Only this week I heard of one, she calls herself Skep”chick”, and do you know what happened to her? A man in a hotel elevator invited her back to his room for coffee. I am not exaggerating. He really did. He invited her back to his room for coffee. Of course she said no, and of course he didn’t lay a finger on her, but even so …
And you, Muslima, think you have misogyny to complain about! For goodness sake grow up, or at least grow a thicker skin.
Richard
If Dawkins can’t understand that a Rebecca Watson might enter the environs of creepoutsville when a stranger invites her, apropos of nothing, to his room, his imagination rests on a smaller plot of land than I thought. But let’s leave that aside for a minute. Dawkins missed, out of either ignorance or malice, what was clearly Watson’s larger point:
In June of 2011, I was on a panel at an atheist conference in Dublin. The topic was “Communicating Atheism,” and I was excited to join Richard Dawkins, one of the most famous atheists in the world, with several documentaries and bestselling books to his name. Dawkins used his time to criticize Phil Plait, an astronomer who the year prior had given a talk in which he argued for skeptics to be kinder. I used my time to talk about what it’s like for me to communicate atheism online, and how being a woman might affect the response I receive, as in rape threats and other sexual comments.

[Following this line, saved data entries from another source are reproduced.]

r2SCAN+rVV10 predicts that H2 adsorbed on SiOCH modeled as methylated amorphous SiO2 with 2.8 Si-CH3 and 1.4 OH groups per nm², following O-H* + MoCl5 → O-MoCl4* + HCl (cell footprint 1.45 nm²) (remark: one patch of a glass that a learned potential made; the reference surface relaxed to a lower form; the slab may have a lower form) has a μ_cell(after adsorption) − μ_cell(before adsorption), positive for the positive end outward of 0.00 e Å, a zero-point energy correction to the adsorption energy of 0.03 eV and a ΔS_ads (harmonic, 250 °C, 1 bar) of -53 J/(mol K). r2SCAN+rVV10 predicts that HfCl4 adsorbed on β-Si3N4(0001) with 6.0 OH and 6.0 NH per nm² (1.50 nm² cell) (remark: includes a surface proton's move; the slab has a lower form) has a μ_cell(after adsorption) − μ_cell(before adsorption), positive for the positive end outward of -0.14 e Å, a zero-point energy correction to the adsorption energy of 0.04 eV and a ΔS_ads (harmonic, 250 °C, 1 bar) of -179 J/(mol K).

Computed values

Within CCSD(T)//ωB97X-D3(BJ), the electron-attachment-induced fragmentation of vapor-phase MoCl(NH₂) into Mo(NH₂)⁻ and neutral Cl (remark: not checked against measurements) is found to have a thermochemical threshold at 0 K of 3.78 eV.
the Mo–La pair (neutral atoms, isolated) (lowest state identified, negative values mean the lanthanum end is negative) was studied in scalar-relativistic r2SCAN, where its dipole moment at a separation of 1.4 Å equals 1.05 D, its dipole moment at a separation of 1.5 Å equals 1.20 D, its dipole moment at a separation of 1.6 Å equals 1.39 D, its dipole moment at a separation of 1.8 Å equals 1.99 D, its dipole moment at a separation of 2 Å equals 4.04 D and its dipole moment at a separation of 2.2 Å equals 4.26 D.
Within ωB97M-V//ωB97X-D3(BJ), gaseous RuI2(CO)4 (name: tetracarbonyldiiodoruthenium) is found to have a proportion of I 5p character in the vertically ionised molecular orbital of 96 % and a √⟨r²⟩ of the orbital emptied upon vertical ionization of 2.1 Å.
The nearest metal to an H on metal at an O vacancy holding two H (charge +2) in amorphous 1:3:6 indium-gallium-zinc oxide was studied in r2SCAN ΔSCF (remark: not checked against measurements; a learned potential made the glass; some sites aren't minima in HSE06; some sites include a lasting rearrangement of the glass), where its Ga 2p XPS BE shift variability between sites where the probed atom is Ga (1 SD, n = 4) equals 0.22 eV.
the gas-phase reaction cyclo[CH2CH2CH2CH2CH2] → cyclo[CH2CH2CH2CHCH] + H2 was studied in transition-state theory on ωB97M(2)//PBE0-D3(BJ) with Lindemann falloff (remark: the same calculation in ωB97M-V missed its lab check on main-group rates), where its log10(k_uni/s⁻¹) at 300 °C, 100 Pa N₂ buffer gas equals -30.5.
Within HSE06 on r2SCAN geometries, an In atom (bonded to 5 O; 3.59 Å from the defect) at interstitial H (charge -1; as H on metal; nearest metals In at 1.7 Å, Zn at 2.4 Å, Zn at 2.4 Å, Zn at 2.5 Å and In at 2.8 Å) in amorphous In-Ga-Zn oxide (In:Ga:Zn = 3:1:2) (remark: such values missed their lab check, which had only other elements; a learned potential made the glass; usually not the lowest form at this charge) is found to have a quadrupole coupling constant C_Q of ¹¹⁵In of -263 MHz.
Within RPBE//rev-vdW-DF2, cyclo-CH₂CH₂CH₂CHCH₂CH₂CHCH_ads at the Ru(0001) surface (remark: the same calculation in rev-vdW-DF2 missed its lab check) is found to have a formation energy relative to CH₄(g) and H₂(g) of 8.88 eV.
the gas-phase ion-pair formation e⁻ + InH2(NMe3) → InH(NMe3)⁺ + H⁻ + e⁻ was studied in CCSD(T)//ωB97X-D3(BJ) (remark: not checked against measurements), where its thermochemical threshold at 0 K equals 7.65 eV.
According to DFT-r2SCAN, AlNi4Y [F-43m] has a unscreened plasma energy of free electrons of 3.36 eV, a lowest plasmon of 14.77 eV, a plasmonic quality −ε1/ε2 at 633 nm of 0.54, a sunlight absorbed by an opaque piece of 38 %, a daylight through a 10 nm film of 33 % and a mean interband ε2 from 800 to 2500 nm of 54.
At the r2SCAN shifted to the HSE06 gap level, CaMoO3(SeO3) [P-1] shows a refractive index at 589 nm (at 27° from c) of 2.08, a refractive index at 589 nm (at 33° from a) of 2.12 and a refractive index at 589 nm (at 9° from b) of 2.24.
According to DFT-r2SCAN, potassium pentachloronitrosylruthenate (K2RuONCl5) [Pnma] has a mean Bader basin volume (K) of 22.5 Å³, a mean Bader basin volume (Ru) of 12.5 Å³, a mean Bader basin volume (O) of 14.8 Å³, a mean Bader basin volume (N) of 11.1 Å³ and a mean Bader basin volume (Cl) of 31.3 Å³.
At the r2SCAN+U+rVV10 shifted to the HSE06 gap level, Na3MnIn3Br8 [R-3m] shows a refractive index at 589 nm (across c) of 2.05 and a refractive index at 589 nm (along c) of 2.15.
We ran r²SCAN on N at the Σ5 (210)[001] symmetric tilt grain boundary in fcc Rh (1.24 solute atoms per nm²) (remark: this method missed its lab check) and found that its ΔE_seg of the lowest-energy segregation site vs. the most stable bulk Rh site (negative = favourable) is -1.19 eV.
PET-OMat-S (machine-learned potential) run on rhombohedral F6 Fe1 Mn1 in R-3, #148 (remark: not the ground state) finished: lowest optical-branch frequency at the BZ center (negative for an imaginary mode) = -595.1 cm^-1
DD-r²SCANH run on orthorhombic K1 O6 Sc1 Zr2 in Imm2, #44 finished: calculated lowest direct bandgap = 6.337 eV
MS2 run on CsRbCaCl4 in I4mm finished: calculated band gap E_g = 5.65 eV
rev-vdW-DF2 run on orthorhombic Al1 Au1 Cu1 in Ama2, #40 finished: electronic density of states near the Fermi level (within about 0.2 eV) = 0.269 states/eV per atom
PET-OMat-S+D3(BJ) (machine-learned potential) run on monoclinic As3 S2 Sb1 Se4 in Cm, #8 finished: ΔE_f = -0.18 eV atom⁻¹
PBEsol run on orthorhombic Pb3 S2 Se2 Zn1 in Pmm2, #25 (remark: without LO-TO splitting) finished: highest-frequency Γ mode without LO–TO splitting = 236 cm^-1
LDA run on tetragonal Bi1 O2 Sc2 in I4/mmm, #139 finished: electronic density of states near the Fermi level (within about 0.2 eV) = 0.116 states/eV per atom
HSE06 run on orthorhombic Al2 B3 N5 in Imm2, #44 finished: calculated band gap E_g = 4.48 eV
LDA run on tetragonal Ga2 La1 Sc1 in P4/mmm, #123 finished: lowest optical-branch frequency at the BZ center (negative for an imaginary mode) = 89.97 cm^-1
AM05 run on tetragonal Ag1 Au3 Ni2 in P4/mmm, #123 (remark: doubtful: it includes the strain energy of another functional's geometry) finished: ΔE_f = 0.06 eV atom⁻¹
SCAN run on orthorhombic As1 Cd1 Sb1 Sr2 in Cmc21, #36, +1.5% biaxial strain in the (010) plane finished: calculated band gap E_g = 0.55 eV
HSE06 run on CsO4Br in F-43m finished: mean atomic volume = 23.7 Å³/atom; vs observed: CsO4Br (I41/amd): volume 20.42 Å³/atom (diffraction)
Computed values

## B1 silver(I) bromide, biaxial ε_∥ = -0.5%, (111) plane
PW91 results
computed E_g: 0.7 eV
experimental value: unstrained AgBr (Fm-3m): band gap 2.5 eV (powder, UV-vis diffuse reflectance)

## MgNd in P4/mmm
r²SCAN results
computed E_g: 0.0 eV

## polar orthorhombic zirconium oxide
GGA-PBE results
computed E_g: 3.9 eV
experimental value: ZrO2 (phase not stated): band gap 5.7 eV (approximate)

## Li6CTe in P-6m2
LDA results
computed E_g: 0.0 eV

## Be4Se3S in P-43m, biaxial ε_∥ = -3%, (111) plane
HSE06@PBE results
computed E_g: 3.2 eV

## scandium orthoaluminate in R32
PBE0 results
computed E_g: 7.1 eV

## GaAl3P3As in Cm, biaxial ε_∥ = +1%, (001) plane
HSE06@PBE results
computed E_g: 2.1 eV

## RbFeTe2 in C2/c
HSE results
computed E_g: 1.4 eV

## PbWS3Se in P3m1
LDA results
computed E_g: 0.0 eV

## HgCd3Zn3Se7 in R3m
SCAN results
computed E_g: 0.5 eV

## Mo2SSe3 in P-3m1, biaxial ε_∥ = +0.8%, (0001) plane
HSE06@PBE results
computed E_g: 0.9 eV

## Sn2S3Se in Pm
LDA results
computed E_g: 0.8 eV

## TaOTe in Cmmm, same cell size and shape as TaOSe
r²SCAN results
computed E_g: 0.0 eV

## trigonal GST-225, +2% strain along [1-100], no Poisson relaxation
rev-vdW-DF2 results
computed E_g: 0.2 eV
experimental value: unstrained Ge2Sb2Te5 (hexagonal, P-3m1): optical gap 0.5 eV

## Zn2GaAl3O8 in Cm
PBE0@PBE results
computed E_g: 4.8 eV

## GeZnSeTe in P-6m2
SCAN results
computed E_g: 0.0 eV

Simulation summary

orthorhombic Ti2NbN3 (space group Immm) by BLYP -> theoretical energy gap 0.00 eV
{"compound": "K2BaTa2O7", "space_group": "I4mm", "method": "r²SCAN", "bulk modulus B [GPa]": 133}
{"compound": "AlSb2O6", "space_group": "P42/mnm", "method": "r²SCAN", "bulk modulus B [GPa]": 199}
{"compound": "α-La3Al11", "method": "PBE", "bulk modulus B [GPa]": 70}
{"compound": "ScMgB", "space_group": "P63/mmc, hexagonal", "method": "r²SCAN", "bulk modulus B [GPa]": 76}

Computed values

According to PET-OMat-S (machine-learned potential), Hf3TiN4 (Pm-3m) has a polycrystalline longitudinal elastic wave velocity vl of 6.192 km s⁻¹, a shear sound speed (polycrystalline) of 3.495 km s⁻¹ and a ΘD (elastic) of 516.9 K.
According to PBE+D3(BJ), WMo2ReS8 (tungsten molybdenum rhenium sulfide) (#156) ((0001) biaxial strain, ε = -2%) has a calculated band gap Eg of 0.00 eV.
At the PBEsol level, Hg3S2Se (#8) shows a volume of 26.5 Å^3/atom.
According to HSE06, O2Sc2Se (#139) (external pressure of 5 GPa) has a calculated band gap Eg of 1.97 eV.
1. Al4HfZrC5 (R3m), N substituting for C (site 4 of 5), 6.67% N: DFT (PBEsol) lattice parameter a 3.308 Å, c-axis lattice parameter 40.71 Å, avg. dopant–NN distance (5 neighbors) 2.047 Å, relative change in volume per atom -0.855 %
2. In$_4$AlAs$_5$ (010) surface (Cm), 4.3 Å thick film: HSE06 hybrid DFT calculated minimum vertical band gap 2.320 eV
3. CoCu (P63/mmc), (10-10) surface, 8.5 Å film: DFT (PBEsol) nearest-neighbor distance averaged over all atoms 2.413 Å, film thickness measured between the outermost atomic centers 7.277 Å, minimum nearest-neighbour distance 2.314 Å
4. CoI2 (P-3m1), sheet, 1 layer: DFT-LDA calculated bandgap energy 0.00 eV
5. InGaAl2Sb4 (Cm): r2SCAN meta-GGA cell volume per atom 30.7 Å³/atom
6. ε-indium(II) selenide, isolated sheet, 1L: PET-OMat-S+D3(BJ) (machine-learned potential) cleavage energy 0.31 J m-2
7. Ti3AlC2 (P63/mmc): r2SCAN meta-GGA DOS near E$_F$ (about ±0.4 eV) 0.300 states/eV per atom
8. ZrNbW$_2$N$_4$ (Pmm2), neutral H in an interstitial position, 32-atom host supercell: r2SCAN meta-GGA (remark: doubtful) DOS near E$_F$ (about ±0.4 eV) 0.283 states/eV per atom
Crystal; Symmetry; Case; lab value; Functional; Mean atomic volume [Å³/atom]
RbRaF₆; Pm-3; -; -; HSE06; 18
Ba₂MgSb₂; P-3m1; -; -; PBEsol; 38
CaSc₂ZrO₆; R3; at 7.5 GPa; -; r²SCAN; 12
Ta₃MoV₂C₆; P4mm; -; -; PET-OMat-S (machine-learned potential); 10
CsHO; Cmc2₁; -; -; PBEsol; 17
Ti₂AlN; P6₃/mmc; under biaxial strain of +0.5% in the (0001) plane; -; HSE06; 13
SrTa2O6; Pbam; -; SrTa2O6 (Pnma): volume 13.12 Å³/atom (diffraction); r²SCAN; 13
MgZnSe₂; P3m1; uniaxially strained by -2% along [0001]; -; WC; 25
β-Sn; -; uniaxially strained by -3% along [110]; unstrained Sn (I41/amd): volume 27.06 Å³/atom (298 K, diffraction); GFN1-xTB (tight binding); 22
MgNiCuZn; F-43m; -; -; r²SCAN; 13
Ni₃SnN; Pm-3m; under biaxial strain of +1.5% in the (111) plane; -; HISS; 11
GaAl₅N₄P₂; P3m1; at 4.5 GPa; -; r²SCAN; 13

Rh2MnSe4 [Fd-3m] by r²SCAN → isochoric specific heat at 298 K 0.283 J/(g K)
CdC2O2N2H6I2 [P-1], holes by r2SCAN+SOC → Seebeck coefficient at 900 K (doping 1e+18 per cm³) 704 μV/K, Seebeck coefficient at 900 K (doping 1e+19 per cm³) 505 μV/K, Seebeck coefficient at 900 K (doping 1e+20 per cm³) 306 μV/K, Seebeck coefficient at 900 K (doping 1e+21 per cm³) 97 μV/K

Computed values

We ran r²SCAN+rVV10 on SrHfO₃ with the perovskite structure ((001)-oriented film under 0% biaxial strain, Pnma phase) (remark: not checked against measurements) and found that its average length of the bonds to strontium is 2.688 angstrom, its shortest Sr bond length is 2.519 angstrom, its Sr-site ECoN is 8.2, its maximum Sr displacement from the ideal position is 0.16 angstrom, its average length of the bonds to hafnium is 2.078 angstrom and its shortest Hf bond length is 2.077 angstrom. We ran r²SCAN+rVV10 on Zr-alloyed SrTiO₃ perovskite with 1 Zr on the Ti sublattice per 4 formula units (stress-free P1 structure) (remark: not checked against measurements; its symmetry isn't settled) and found that its average length of the bonds to strontium is 2.738 angstrom, its shortest Sr bond length is 2.548 angstrom, its Sr-site ECoN is 10.7, its maximum Sr displacement from the ideal position is 0.12 angstrom, its average length of the bonds to zirconium is 2.070 angstrom and its shortest Zr bond length is 2.060 angstrom.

DFT results

bare Mo(110) versus α-cristobalite SiO2(101) with 4.9 single silanols per nm², initial uptake of MoOCl4 with no inhibitor, precursor pressure at the surface 10 Pa by transition-state theory on rev-vdW-DF2//r²SCAN+rVV10 (no better than guessing on published processes) (remark: this method missed its lab check on sticking probabilities; first steps on ideal surfaces, not a film's selectivity; this approach missed its lab check on selectivity; uptake on Mo(110) may be too high; uptake on hydroxylated cristobalite may be too low) => log10 of the uptake rate on Mo(110) over that on hydroxylated cristobalite (550 °C) 4.1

The audience was receptive, and afterward I spent many hours in the hotel bar discussing issues of gender, objectification, and misogyny with other thoughtful atheists.
Dawkins ignores the issues of rape threats and harassment, choosing what he takes to be the least serious of Watson’s examples. And he does this in order to…what? To suggest that because Saudi women are treated abominably that Watson has no cause to complain? It’s the kind of logic I might expect of the miserable prick who stole my car: “Dear Cambodian Refugee, I know that two millions of your brothers and sisters were tortured and brutally killed by the Khmer Rouge, but stop your fussing. Look what this poor American whose car I stole had to put up with.” Dawkins’s rhetorical trick is brilliant at shutting down the conversation. Look at the miserable Saudi woman! Isn’t religious oppression awful? And let’s not pay too much attention to the woman an atheist harassed. It’s the appeal-to-emotion red herring, and if Uri Geller used it, skeptics would rightfully fry him for it. But any person of moral sensibility should get that the other people’s felonies don’t excuse our misdemeanors. Women should have the right to proceed through life without having their genitals mutilated, but they should also be able to speak their minds in public without having members of their community threaten to rape them, either in person or in website comments. One form of abuse may be more severe than the other, but women in either situation have ample cause to feel abused.
In at least one sense, the misogyny of some in the skeptic community fails to surprise me. Sexism is old, far older than any religion currently practiced, older even than written language. It’s infested our culture, our politics, our language, and our lives on a deep level. Freethinking movements prize reason, and that’s good, but they also evolved from a culture steeped in gender bias.
Skeptic groups, because they needn’t fret over the implications of upending tradition, should be better at purging misogyny from their movement than religious groups are. The tools are at their disposal. I hope they follow Rebecca Watson’s example and set about using them, because this shit’s really old.